Several DCPS schools other than McKinley also don’t have a baseball field on campus. But one of the field-less schools, Anacostia High, was able to use Nationals Youth Baseball Academy (site of tonight’s championship game), a complex in Southeast DC affiliated with the local MLB team that has several turf fields and state-of-the-art equipment, as its home park. Even with access to such grand digs, Anacostia baseball still stinks, too: The MaxPreps database has Anacostia winless on the season. But there’s worse: Shayne Wells, press secretary for DCPS, confirms that Coolidge High, a school in the Takoma section of town, didn’t even bother fielding a team this year.
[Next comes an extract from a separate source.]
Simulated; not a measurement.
{"guest": "B", "face": "NiSi(111)", "about": "B in place of Si, from the face inwards. That bears on whether it gathers at the face of a growing film of NiSi, or is buried in it. The face was cut from the crystal with a = 5.16, b = 3.36, c = 5.60 Å, with Ni and Si outermost.", "method": "Plane-wave PAW DFT in VASP 6.6.1, with its usual datasets at 450 eV. rev-vdW-DF2 made the structures, from the proposals of the learned potential PET-MAD. RPBE, BEEF-vdW and r²SCAN+rVV10 are single points on those, with all lengths scaled to each one's own lattice. The face is an ideal one, in a small cell with no other defect, and energies are electronic unless they say otherwise. The slab is Ni36Si40, 10.7 Å thick with its lowest 26 atoms held, in a cell of 0.77 nm² by 24.3 Å. Its k-mesh is 2×3 shifted for structures and 4×5 shifted for energies, which are extrapolated from a Gaussian smearing of 0.2 eV, and have a dipole correction. The slab's runs have no spin, and each state was tested for a magnet from one start in rev-vdW-DF2. As the clean slab relaxed, an atom moved by 0.33 Å from the ideal cut. Against rev-vdW-DF2's, lengths are +1.0% in RPBE, +0.5% in BEEF-vdW, -0.8% in r²SCAN+rVV10. The guest is counted from BH3 less 3/2 H2, in the gas, and the atom that it replaces from solid Si, which needn't be in equilibrium with this compound.", "search": "One Si atom was replaced in each of 4 of its planes. At each site, PET-MAD relaxed 32 starts up to 1.5 Å off the site, and DFT the lowest one or two that stayed within 2.4 Å of it and left the other atoms on theirs. Any structure in which whole planes of the film had slid was set aside, even if lower, since these values are for the unfaulted film. The guest may be lower between the atoms or on top of the face, which isn't calculated here, and nor is any barrier.", "known_errors": ["Our check against measurements, mostly quoted ones, had only lone atoms in pure metals, with no halogen and only two on a lattice site. It added the interstitials' zero-point energies. For the deepest H's energy against the enthalpy of solution in the bulk, in 13 cases (H), rev-vdW-DF2 was off by a mean 0.11 eV (26% of their mean size), and by 23% in the changes between them, which missed our mark. The first figure is 43% in RPBE, 54% in BEEF-vdW and 22% in r²SCAN+rVV10. 1 more hadn't ended. For the face's state against the deepest, beside the enthalpy of segregation, in 13 cases (C, S, Si and H), rev-vdW-DF2 was off by a mean 0.24 eV (21% of their mean size), and by 53% in the changes between them, which missed our mark. The first figure is 23% in RPBE, 24% in BEEF-vdW and 29% in r²SCAN+rVV10. 2 more hadn't ended. Those on a lattice site were off by 0.70 eV (50%) and 0.75 eV (79%), against measurements that we had marked beforehand as weak.", "In random samples, the differences between a case's states and tops moved by a mean 0.01 eV (1% of their mean size) and at most 0.06 eV, in 94 cases, with two more k-points each way in rev-vdW-DF2.", "Our DFT code, a second code with its own datasets, differed on those by a mean 0.01 eV (1% of their mean size) and at most 0.13 eV, in 93 cases, and in r²SCAN+rVV10 by a mean 0.02 eV (2% of their mean size) and at most 0.14 eV, in 93 cases. It didn't repeat the formation energies.", "On lattice sites, a larger slab moved those differences in rev-vdW-DF2 by a mean 0.12 eV (18% of their mean size) and at most 0.53 eV, in 9 cases, and the formation energies by a mean 0.10 eV (6% of their mean size) and at most 0.59 eV, in 10 cases.", "Between the atoms, the error from the slab's size hasn't yet been measured.", "With three times the starts, on the same potential, 1 of 102 states and 0 of 4 tops were new or over 0.05 eV lower."], "sites": [{"site_under_the_outermost_atoms_Å": 0.0, "the_guest_lies": "in the site", "formation_energy_eV": {"rev-vdW-DF2": -0.21, "RPBE": -0.04, "BEEF-vdW": -0.09, "r²SCAN+rVV10": -0.22, "range": "0.18 eV, 129% of their mean size", "signs": "agree"}, "energy_over_that_at_4.9_Å_eV": {"rev-vdW-DF2": -0.46, "RPBE": -0.55, "BEEF-vdW": -0.54, "r²SCAN+rVV10": -0.56, "range": "0.10 eV, 19% of their mean size", "signs": "agree"}, "in_rev-vdW-DF2": {"move_off_the_site_Å": 0.72, "height_over_the_clean_face's_outermost_atoms_Å": -0.68, "nearest_neighbours_Å": {"Ni": [2.0, 2.03, 2.11, 2.12], "Si": [2.2]}, "bader_charge_e": -0.18, "largest_move_of_a_film_atom_Å": 0.17, "it_and_its_neighbours_Å": "B 0.00 0.00 -0.68; Ni 1.01 -1.72 -0.57; Ni -0.27 1.78 -1.61; Ni -2.03 0.45 -0.31; Ni 1.95 0.45 -1.39; Si -1.32 -1.75 -0.52"}}, {"site_under_the_outermost_atoms_Å": 0.3, "the_guest_lies": "in the site", "formation_energy_eV": {"rev-vdW-DF2": 0.36, "RPBE": 0.5, "BEEF-vdW": 0.42, "r²SCAN+rVV10": 0.44, "range": "0.14 eV, 33% of their mean size", "signs": "agree"}, "energy_over_that_at_4.9_Å_eV": {"rev-vdW-DF2": 0.1, "RPBE": -0.02, "BEEF-vdW": -0.04, "r²SCAN+rVV10": 0.09, "range": "0.14 eV, of values near zero", "signs": "differ"}, "in_rev-vdW-DF2": {"move_off_the_site_Å": 0.57, "height_over_the_clean_face's_outermost_atoms_Å": -0.64, "nearest_neighbours_Å": {"Ni": [1.96, 2.09, 2.09, 2.17], "Si": [2.21]}, "bader_charge_e": -0.24, "largest_move_of_a_film_atom_Å": 0.6, "it_and_its_neighbours_Å": "B 0.00 0.00 -0.64; Ni 0.31 1.94 -0.65; Ni 0.64 0.35 -2.60; Ni -0.30 -1.82 -1.62; Ni 2.14 0.23 -0.40; Si -2.00 -0.86 -0.25"}}, {"site_under_the_outermost_atoms_Å": 2.5, "the_guest_lies": "in the site", "formation_energy_eV": {"rev-vdW-DF2": 0.21, "RPBE": 0.47, "BEEF-vdW": 0.39, "r²SCAN+rVV10": 0.3, "range": "0.26 eV, 76% of their mean size", "signs": "agree"}, "energy_over_that_at_4.9_Å_eV": {"rev-vdW-DF2": -0.05, "RPBE": -0.05, "BEEF-vdW": -0.06, "r²SCAN+rVV10": -0.05, "range": "0.01 eV, of values near zero", "signs": "agree"}, "in_rev-vdW-DF2": {"move_off_the_site_Å": 0.15, "height_over_the_clean_face's_outermost_atoms_Å": -2.6, "nearest_neighbours_Å": {"Ni": [2.03, 2.09, 2.21, 2.22, 2.22, 2.32]}, "bader_charge_e": -0.09, "largest_move_of_a_film_atom_Å": 0.38, "it_and_its_neighbours_Å": "B 0.00 0.00 -2.60; Ni -0.42 0.33 -0.64; Ni 1.61 0.17 -3.93; Ni -0.57 1.51 -4.11; Ni 0.73 -2.06 -3.02; Ni -2.21 0.20 -2.62; Ni 1.43 1.67 -1.86"}}, {"site_under_the_outermost_atoms_Å": 4.9, "the_guest_lies": "in the site", "formation_energy_eV": {"rev-vdW-DF2": 0.26, "RPBE": 0.51, "BEEF-vdW": 0.46, "r²SCAN+rVV10": 0.34, "range": "0.25 eV, 64% of their mean size", "signs": "agree"}, "in_rev-vdW-DF2": {"move_off_the_site_Å": 0.14, "height_over_the_clean_face's_outermost_atoms_Å": -5.06, "nearest_neighbours_Å": {"Ni": [2.08, 2.13, 2.2, 2.22, 2.25, 2.27]}, "bader_charge_e": -0.1, "largest_move_of_a_film_atom_Å": 0.36, "it_and_its_neighbours_Å": "B 0.00 0.00 -5.06; Ni 1.58 0.13 -6.40; Ni -0.32 0.31 -2.97; Ni -2.20 0.16 -5.08; Ni -0.60 1.47 -6.61; Ni 0.70 -2.09 -5.52; Ni 1.41 1.63 -4.32"}}], "run_times": ["rev-vdW-DF2 single points on a crystal at several volumes in VASP, 2 runs (2 to 8 atoms): 395 to 1,259 s each on 16 vCPUs (AMD EPYC).", "RPBE single points on a crystal at several volumes in VASP, 2 runs (2 to 8 atoms): 23 to 200 s each on 16 vCPUs (AMD EPYC).", "BEEF-vdW single points on a crystal at several volumes in VASP, 2 runs (2 to 8 atoms): 395 to 592 s each on 16 vCPUs (AMD EPYC).", "r²SCAN+rVV10 single points on a crystal at several volumes in VASP, 2 runs (2 to 8 atoms): 367 to 719 s each on 16 vCPUs (AMD EPYC).", "a search with the learned potential PET-MAD, 5 runs (76 atoms): 57 to 93 s each on 16 vCPUs (AMD EPYC).", "rev-vdW-DF2 relaxation of a slab in VASP, with the learned potential PET-MAD choosing the steps, 7 runs (76 atoms): 542 to 1,375 s each on 16 vCPUs (AMD EPYC, Intel Xeon).", "rev-vdW-DF2 single point on a slab in VASP, with Bader's charges by critic2, 5 runs (76 atoms): 779 to 959 s each on 16 vCPUs (AMD EPYC).", "RPBE, BEEF-vdW and r²SCAN+rVV10 single points on a slab in VASP, 5 runs (76 atoms): 3,135 to 4,582 s each on 16 vCPUs (AMD EPYC, Intel Xeon).", "rev-vdW-DF2 test for spin in VASP, 5 runs (76 atoms): 1,694 to 4,757 s each on 16 vCPUs (AMD EPYC, Intel Xeon).", "rev-vdW-DF2 relaxation of a molecule, and its single points in four functionals, in VASP, 2 runs (2 to 4 atoms): 132 to 462 s each on 16 vCPUs (AMD EPYC)."]}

It’s not Wilson’s fault that the city school system shows contempt for baseball, of course. The competition gap is problematic for the coaches and administrators, too. They go to great lengths to escape the awfulness of the game played in most of the city. They’ve arranged a preseason team trip, for example, to the Dominican Republic, a place where baseball is a religion among youngsters. And for years Gore has loaded the Tigers’ regular season schedule with games against private schools in the city and public schools from the suburbs who take baseball more seriously. The quest for estimable opponents sometimes leads to craziness. On Monday, for example, the Wilson team played and won its DCIAA quarterfinal game at 4 p.m. at Fort Reno, then hopped on a school bus and rode 30 miles through the region’s crazy rush-hour traffic to make a 7:30 p.m. game with Westfield High, a Northern Virginia school with a strong baseball pedigree (Westfield alums include Brandon Snyder, a 2005 first round pick of the Baltimore Orioles who is in Tampa Bay Rays organization this year, and Justin Bour, a first baseman for the Miami Marlins). Westfield won, 4-3.
In the DCIAA championship game, Wilson will face the School Without Walls (SWW), a magnet institution that could also be called School Without a Home Field: SWW was one of four league schools that this season shared an offsite home, Maury Wills Field. The park is named in honor of former Los Angeles Dodger great Maury Wills, who attended Cardozo High School in the 1950s, a time when schoolboy baseball in the city was a much more serious endeavor.